I spent weeks keeping a journal, pouring my heart out to friends, saying maudlin things like, “This piece could make or break me.” At night, before going to sleep, I would scheme feverishly, devising questions that might get this notoriously uptight person to be vulnerable. Perhaps if I offered some of myself, of my own life, he would do the same. If I could simply be different from his other interviewers, then perhaps I would get different responses out of him. In my dream scenario we would build a rapport, and through a tactful combination of empathy and selflessness I would be the one to finally unlock the icebox that is Primož Roglič.
After a sleepless night spent agonising over the nuances of the whole thing, I arose anxious and foggy, found his name on my contacts list, bit the bullet, and called.
It did not go well. It was a terse, tense conversation, full of silence and evasion. From the second he answered the phone sounding tired and gruff, I was terrified of talking to him, and I knew this would not go as planned.
I ran out of questions midway through and ended up asking stupid things off the cuff, like what he thought of Jumbo-Visma’s switch to Cervélo bikes (“We will see with the races”) and recent UCI rule changes (“…at the end I just have to accept and respect it”).
The highlight of our chat was a story about his first race, in which he said he was too frightened of crashing to take food or drink and rode 170 kilometres clenching the handlebar in terror. I only got that out of him by offering a tenuous analog to his own narrative, about how I quit music school after realising I wasn’t going to be competitive. When he responded, “at the end maybe we both figure it out,” it was unclear if he was sincere. And after that fleeting moment of conciliatory weakness, he soon zipped his lips once more, returning to his safe, wooden responses. It was agony.
From the second he answered the phone, sounding tired and gruff, I knew this would not go as planned.

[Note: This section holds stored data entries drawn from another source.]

DFT results

PdCuGa2 (P4/mmm)
functional: HSE06
remark: without LO-TO splitting
highest zone-center phonon frequency: 195 cm⁻¹

Se2S (C2), +1% biaxial strain in the (010) plane, other dimensions held
functional: rVV10
remark: doubtful: it relaxed to a cell whose proportions differ from the given one's by over 8%
calculated band gap: 0.9 eV

CrAu8 (I4/mmm)
functional: MACE-MPA-0 (machine-learned potential)
elastic constant C44: 33.71 GPa
Poisson's ratio (Hill average): 0.415
longitudinal speed of sound in a polycrystal: 3.158 km/s
transverse speed of sound in a polycrystal: 1.202 km/s
elastic Debye temperature: 155.2 K

HfSe2 (hafnium(IV) selenide) (R-3m)
functional: MS2
calculated band gap: 0.6 eV
experimental value: HfSe2 (P-3m1): band gap = 1.1 eV

Ba4Ca4Ga3Sn (P1)
functional: r²SCAN
density: 3.881 g/cm³
mean distance to the nearest neighbour: 3.253 Å
lattice constant a: 7.676 Å
lattice constant b: 7.942 Å
lattice constant c: 8.799 Å
mean distance from Ga to its 11 nearest neighbours: 3.444 Å

BaPdPO6 (P312)
functional: r2SCAN+rVV10
formation energy: -1.8 eV per atom

CsKAuP (Ama2), on the lattice of RbKAuP
functional: LDA
calculated smallest direct gap: 1.019 eV

Ca2SnTe3 (Immm)
functional: LDA
lowest optical phonon at the zone centre (negative if imaginary): 52.81 cm⁻¹

As4O2S2TeSe (Cm)
functional: HSE06+D3(BJ)
remark: without LO-TO splitting
highest zone-center phonon frequency: 677 cm⁻¹

V2CuC (R3m)
functional: PBEsol
resistivity at 300 K: 46 μΩ cm

Ba2MgAlBO6 (R3m)
functional: r2SCAN+D4
mean electron effective mass: 0.50 electron masses

Rb2CrF5 (P4/mmm), +1.5% biaxial strain in the (001) plane
functional: PBEsol+DMFT
calculated band gap: 4.2 eV

CuPbF6 (R-3)
functional: PBEsol
density: 5.411 g/cm³
mean distance to the nearest neighbour: 1.978 Å
lattice constant a: 5.388 Å
lattice constant c: 14.09 Å
mean distance from the Cu site to its 6 nearest neighbours: 1.958 Å

Pd7Ir (Fm-3m)
functional: MACE-MPA-0 (machine-learned potential)
longitudinal speed of sound in a polycrystal: 4.491 km/s
transverse speed of sound in a polycrystal: 2.233 km/s
elastic Debye temperature: 301.5 K

AlP (aluminum monophosphide) (P42/mnm)
functional: LDA
formation energy: -0.5 eV per atom
experimental value: AlP (F-43m): formation enthalpy = -166.5 kJ/mol (single crystal, 298 K)

Ba4P2O (Cmce), +1% biaxial strain in the (001) plane
functional: r²SCAN
energy relative to the unstrained cell: 1.163 meV/atom
mean in-plane stress, positive in tension: 0.582 GPa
Calculated properties

hexagonal Zr-Ga compound ZrGa₂ (P6₃/mmc) by r2SCAN -> shear modulus 81 GPa, Young's modulus 200 GPa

Computed values

the Zn3P2S8(111) surface (space group #118) (outermost layer 4 S, subsurface 3 Zn) was studied in r2SCAN meta-GGA, where its surface energy equals 0.30 J/m².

{"formula": "potassium hexachloroniobate(IV)", "sg": "P4/mnc, no. 128", "xc": "r2SCAN+rVV10", "cell volume per atom [Å³/atom]": 26.3}
{"formula": "Hf2NiPdCu2Ga2", "sg": "P-4m2, no. 115", "xc": "r2SCAN meta-GGA", "Re(ε) at 633 nm": 1.8, "Im(ε) at 633 nm": 17}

kesterite Ag2ZnSnS4 by PET-MAD-S 1.6 (machine-learned potential) → volume 23.0 Å³ per atom
orthorhombic ZrTaSi2 (Pmc21, orthorhombic) by r²SCAN → electron-phonon coupling constant λ 0.459, electrons' mean free path at 300 K 5.800 nm
tetragonal AgCr2BiCl8 (I422, tetragonal) by PBEsol (remark: not the ground state) → formation energy -0.83 eV per atom
hexagonal Ta2VN3 (P63/mmc, hexagonal) by PBEsol → density of states within about 0.4 eV of the Fermi level 0.373 states/eV per atom, shear modulus (Hill average) 216.8 GPa, Young's modulus (Hill average) 537.7 GPa, elastic constant C11 543.7 GPa, elastic constant C12 254.5 GPa, elastic constant C13 178.2 GPa
trigonal Pb3Ge2Sn (P3m1, trigonal) by PBEsol → formation energy 0.29 eV per atom
Ca2Ti2SnSiO10 (C2) by r2SCAN+D3(BJ)-ATM (remark: doubtful: the cell and its end members may not have kept one structure) → energy of mixing from CaTiSiO5 and CaTiSnO5 in the C2/c structure 13.50 meV/atom
Ba2SrCaBi2Br2 (R3m) by PET-MAD-S 1.6 (machine-learned potential) → transverse speed of sound in a polycrystal 1.597 km/s, elastic Debye temperature 153.7 K
tetragonal CuZnAl4 (I41/amd, tetragonal) by PBEsol → phonon-limited resistivity at 300 K 6.9 μΩ cm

DFT results

* Mo₂WHf₂C₅ (R-3m, No. 166): PET-OMat-S (machine-learned potential) formation energy -0.33 eV/atom
* TiAl₂PbO₆ (I-42m, No. 121): GGA-PBEsol volume 10.0 Å³/atom
* Be₂RbBO₃F₂ (R32, No. 155), uniaxially strained by -3% along [0001]: LDA calculated smallest direct gap 6.002 eV; vs measured: unstrained Be2RbBO3F2 (R32): optical gap 8.18 eV (UV absorption edge)
* RbO4Cl (F-43m): PET-OMat-S (machine-learned potential) lowest optical phonon at the zone centre (negative if imaginary) -42.71 cm⁻¹
* cubic perovskite KSnI3 (Pm-3m), at 4 GPa: GGA-PBEsol volume 39.4 Å³/atom
* Mn2Cu3 (C2/m), +3% biaxial strain in the (001) plane: LDA density of states within about 0.2 eV of the Fermi level 0.764 states/eV per atom, spin polarisation near the Fermi level -19.57 %, largest spin moment on one atom 3.066 μB
* Ge5Si3 (P3m1), at 2 GPa: HSE06 calculated smallest direct gap 1.005 eV
* monazite-type BiPO4 (P21/c): B3LYP calculated band gap 5.72 eV; vs measured: band gap 4.49 eV (powder, diffuse reflectance)
* Ti₂LuScO₆ (P-3m1, No. 164), +1.6% (10-10) biaxial strain: GGA-PBE volume 12.3 Å³/atom
* Hf2Zr5CN6 (Cm): r²SCAN calculated band gap 0.00 eV
* Na3OCl (Pm-3m), +2% biaxial strain in the (001) plane: HSE06 calculated smallest direct gap 3.631 eV
* AlBi₂ScO₆ (R3, No. 146): GGA-PBE mean electron effective mass 1.08 m_e
* sodium bromide (Fm-3m, No. 225), using the AgBr cell parameters: r²SCAN calculated band gap 5.30 eV; vs measured: unstrained NaBr (Fm-3m): band gap 7.4 eV
* Cu₅Pt (Cmmm, No. 65), uniaxially strained by +2% along [001]: rev-vdW-DF2 density of states within about 0.2 eV of the Fermi level 0.319 states/eV per atom
* GeSi₂N₄ (P2₁/m, No. 11): GGA-PBE volume 11.4 Å³/atom
* 3R-silver nickelate (R-3m, No. 166), uniaxially strained by -1.6% along [11-20]: GGA-PBE net magnetic moment 0.23 μB/atom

First-principles data

r²SCAN shifted to the HSE06 gap gives MoN4Rb2Ti in I-4, no. 82 a refractive index at long wavelengths of 2.53, an electronic permittivity of 6.41, a refractive index at 589 nm of 2.90, a birefringence at long wavelengths of 0.003, a birefringence at 589 nm of 0.020 and an onset of direct absorption at 1 per μm of 2.47 eV.

r²SCAN+rVV10 gives C4H12AgNS5 in Cc, no. 9 a bulk modulus of 12 GPa.

r2SCAN predicts that AcGeO6Ru in P-31c, no. 163 has a sizes of spin moments (with spin-orbit coupling, Ru) of 1.57 μB.

r2SCAN gives CaIrSn in P-62m, no. 189 an electrons per atom (filled shells, Ir 5d) of 8.5, a band centre from the Fermi level (filled shells, Ir 5d) of -2.13 eV, an electrons per atom (filled shells, Sn 5s) of 1.5, a band centre from the Fermi level (filled shells, Sn 5s) of -7.67 eV, an electrons per atom (filled shells, Sn 5p) of 2.9 and a band centre from the Fermi level (filled shells, Sn 5p) of -3.15 eV.

r2SCAN gives GdCuSnSe3 in Cmcm a mean Bader basin volume (Gd) of 17.1 Å³, a mean Bader basin volume (Cu) of 14.2 Å³, a mean Bader basin volume (Sn) of 23.8 Å³ and a mean Bader basin volume (Se) of 29.9 Å³.

r²SCAN+U gives Fe2O4Pa in C2/m, no. 12 a sizes of spin moments (with spin-orbit coupling, Fe) of 3.14 μB and a net spin moment (with spin-orbit coupling) of 7.01 μB per formula unit.

r2SCAN gives BiRhO3 in Pnma a shear modulus of 67.7 GPa, a Young's modulus of 182 GPa, a Poisson ratio of 0.34, a density of 9.82 g/cm³, a hydrostatic bulk modulus of 192 GPa and a universal anisotropy index of 0.53.

r2SCAN gives PtRhTiZn in F-43m, no. 216 an interband ε2 (3 eV) of 23 and an interband ε2 (5 eV) of 9.3.

r2SCAN predicts that CuY2Zr in P4/mmm, no. 123 has a plasma frequency of 3.44 eV, a rms Fermi velocity of 3.56 ×10⁵ m/s, a resistivity times mean free path of 15.6 ×10⁻¹⁶ Ω m², a lowest plasma frequency of 3.21 eV, a highest plasma frequency of 3.55 eV and a resistivity times mean free path along best axis of 14.3 ×10⁻¹⁶ Ω m².

r²SCAN+rVV10 gives SrC4O4·3H2O in P-1 a mean electron mass of 3.60 electron masses.

r2SCAN gives Y6OsO12 in R-3 a nearest neighbours (Os–O) of 1.94 Å and a nearest neighbours (Y–O) of 2.19 Å.

HSE06 predicts that F8K2PbRb in P2/m, no. 10 has a sizes of the largest moments within atomic spheres (F) of 0.48 μB.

[rev-vdW-DF2] Ge7Si (No. 115), [100] axis strained uniaxially by +2%: strain energy = 2.518 meV atom⁻¹, uniaxial tensile stress (negative in compression) = 1.909 GPa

Simulation summary

We ran DFT (r2SCAN) on Y2NiIr intermetallic (Fm-3m, no. 225) and found that its magnetization M is 0.00 μ_B/atom.

When cesium indium titanium oxide (CsInTi2O6) (P-1, no. 2) is calculated with r²SCAN+rVV10, the magnetization M is 0.00 μ_B/atom.

We ran HSE (33% exact exchange) defect energies in mass action on a crystal of GaSb grown at anion share 0.45 and a temperature of 525 °C, with cadmium doping of 10^19 per cm³ (remark: in holes, at the solubility limit) and found that its doping limit in cm⁻³ (log10) is 19.69.

When CaMnCuP2 (P3m1) is calculated with r²SCAN+rVV10, the theoretical band gap is 0.00 eV.

When dilute Tl in Cu (250 °C) is calculated with VASP (PBE), the solute-vacancy binding energy Eb is 0.387 eV, the lattice relaxation volume of the solute is 13.7 Å³, the activation energy Q for solute diffusion is 1.45 eV and the base-10 logarithm of the solute diffusivity D in cm²/s is -16.08.

When the Si–O–Si(NH) dimer terminated by H3C on the left and SH on the right is calculated with r²SCAN ΔSCF with a full core hole, the nitrogen 1s binding-energy shift ΔEB is -0.91 eV and the Si 2p XPS shift of the right-hand atom is 1.76 eV.

When boron-doped diamond (C) with [B] = 10^20.27 cm⁻³ grown at 1700 °C is calculated with HSE06 (33% exact exchange in cubic BN) defect energies in mass action (remark: an upper limit), the log₁₀(compensating charge density/cm⁻³) is 12.

We ran VASP (r²SCAN) on Si with 4×10¹⁴ cm⁻³ B at +0.45% strain (remark: the next with an even envelope) and found that its energy gap to the next level is 25.8 meV.

We ran optB86b-vdW on GaAlPSe (R-3m) and found that its theoretical Eg^dir is 1.15 eV.

When interstitial H in Ni3Ga2Al (Cmcm) is calculated with DFT (r2SCAN), the single-atom hydrogen binding energy in the host is -0.85 eV, the volume change on inserting one H atom is 3.7 Å³ and the Δμ_tot of the cell upon incorporation of a single H atom is 0.00 μ_B.

We ran DFT (r2SCAN) on H(i) in EuPdCd intermetallic (Pnma, no. 62) and found that its single-atom hydrogen binding energy in the host is 0.20 eV, its volume change on inserting one H atom is 3.6 Å³ and its Δμ_tot of the cell upon incorporation of a single H atom is 0.07 μ_B.

When lithium orthothiosilicate (Li4SiS4) (Pnma, no. 62) is calculated with hybrid DFT (HSE06), the theoretical Eg^dir is 4.37 eV.

When potassium beryllium oxide (K2BeO2) (P2_1/c, no. 14) is calculated with evGW0 from r²SCAN, the lowest direct quasiparticle bandgap at the evGW₀ level is 6.45 eV.

We ran r²SCAN+rVV10, against HSE06's band edges on P(S) in rubidium scandium sulfide (RbScS2) (R-3m, no. 166) and found that its acceptor transition level relative to the valence band maximum is 1.07 eV and its depth of the deepest CTL from the closest band edge is 1.07 eV.

When PbCuOBr (P4/nmm, no. 129) is calculated with HSE06+D3, the theoretical Eg^dir is 1.96 eV, the density is 7.52 g/cm3 and the E_compound − E_competing phases is 126 meV per atom.

We ran our DFT code (PBE) on the GaN channel at −2.4% strain with indium in plane 3, beneath six aluminum nitride monolayers topped with TaC (remark: planes in order from the GaN) and found that its sheet carrier density is 3.22 10¹²/cm², its minimum intralayer buckling δ_min of the nitride planes is 0.62 Å, its 2D electron gas depth is 6.06 Å and its subband level spacing ΔE_sub is 1.11 eV.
With PBEsol, we obtain for GaInPSb (space group R3m, No. 160) (under uniaxial strain of -0.8% in the [0001] direction) an E(ε) − E(0) of 0.587 meV/atom and a σ_uniaxial (tensile > 0) of -0.832 GPa.
With LDA, we obtain for Ga3AlSb4 (space group P-4m2, No. 115) (remark: without LO-TO splitting) a highest optical phonon frequency at Γ of 338 cm-1.
Calculations on HfSnO4 (space group Pmmm, No. 47) with PBEsol yield a mean atomic volume of 12.3 Å³ per atom.
With r2SCAN, we obtain for beta-Sn (space group I41/amd) a ρλ figure of merit for basal-plane transport of 8.251 10⁻¹⁶ Ω m² and a bulk resistivity × MFP, c direction of 9.641 10⁻¹⁶ Ω m².
Calculations on a sheet of ZrS2 with PBE yield a calculated min. direct gap of 1.683 eV.
Calculations on Hf3ZrSi4S4 (space group I4mm, No. 107) (-0.8% biaxial strain parallel to (100)) with PBEsol yield a calculated band gap Eg of 0.00 eV.
With PBE, we obtain for Ho2Pr2Co2As5 (space group P-3m1, No. 164) a heat of formation of -1.09 eV atom⁻¹.
With MACE-MPA-0+D3(BJ) (machine-learned potential), we obtain for ZrSiO4 (space group F-43m, No. 216) a G_VRH of 14.62 GPa, an E_Hill of 41.81 GPa, an elastic modulus C11 of 112.8 GPa, an elastic modulus C12 of 93.36 GPa, an elastic modulus C44 of 19.24 GPa and a νH of 0.430. Experiment gives ZrSiO4 (phase not stated) a shear modulus of 109 GPa (isotropic average). Experiment gives ZrSiO4 (zircon, I41/amd) a Young's modulus of 165 GPa (ceramic, 298 K) and a Poisson's ratio of 0.25 (298 K).
With PW91, we obtain for cubic perovskite CaHfO3 (space group Pm-3m) (remark: doubtful: it includes the strain energy of another functional's geometry) a heat of formation of -3.23 eV atom⁻¹. Experimentally, CaHfO3 (Pnma) has a formation enthalpy of -425.1 kcal/mol (298 K).
With PBEsol, we obtain for IrNi3Ge2Si2 (space group Pm, No. 6) a N(E) within ~0.2 eV of EF of 0.278 states/eV per atom.
With PBE, we obtain for Mg3ZnO4 (space group Cmmm, No. 65) (-1.2% biaxial strain parallel to (001)) a mean atomic volume of 9.6 Å³ per atom.
Calculations on MnS (space group Cmc2_1, No. 36) (under uniaxial strain of -1.5% in the [100] direction) with LDA yield a largest local spin magnetic moment μ_spin of 3.691 μB. In experiments on unstrained MnS (α, Fm-3m), the ordered moment is 5 μB (for Mn, 4.2 K).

Near the end, I started to regain a little confidence after a series of truly frustrating non-answers and said, “I’ve always gotten this feeling that you’ve been portrayed in this interesting way by the press… That there’s the person you are to the public and the person you are behind the scenes. Is that an accurate picture?” I added, “Or is it just that you’re entitled to have a private life outside of cycling and people find that to be a little disappointing?”
He laughed, a rather dark chuckle.
“Yeah, well, you will never know, huh? You will never know.”
I hung up, my hands sweaty and shaking. I knew I had binned it, binned it worse than Roglič binned that descent in the final stage of Paris-Nice. A certain writer’s desperation filled me. I listened to the shoddy recording, searching for something, anything of significance. I read things into his responses that weren’t there, because frankly he gave me nothing. I called my editor in a manic frenzy. Afterward I rode my bike on Zwift until I felt like puking, lay in bed listening to sad music, and tried not to cry.
I rued my naïveté and journalistic cowardice, of course, but deeper down I didn’t understand how someone who gave so much of himself to the sport seemed to care so little about it, or about anything. Cycling is known to be a sport of great passion, and for one of its most glorious participants to treat it as lifeless and dull seemed unfair, unflattering, and unheroic.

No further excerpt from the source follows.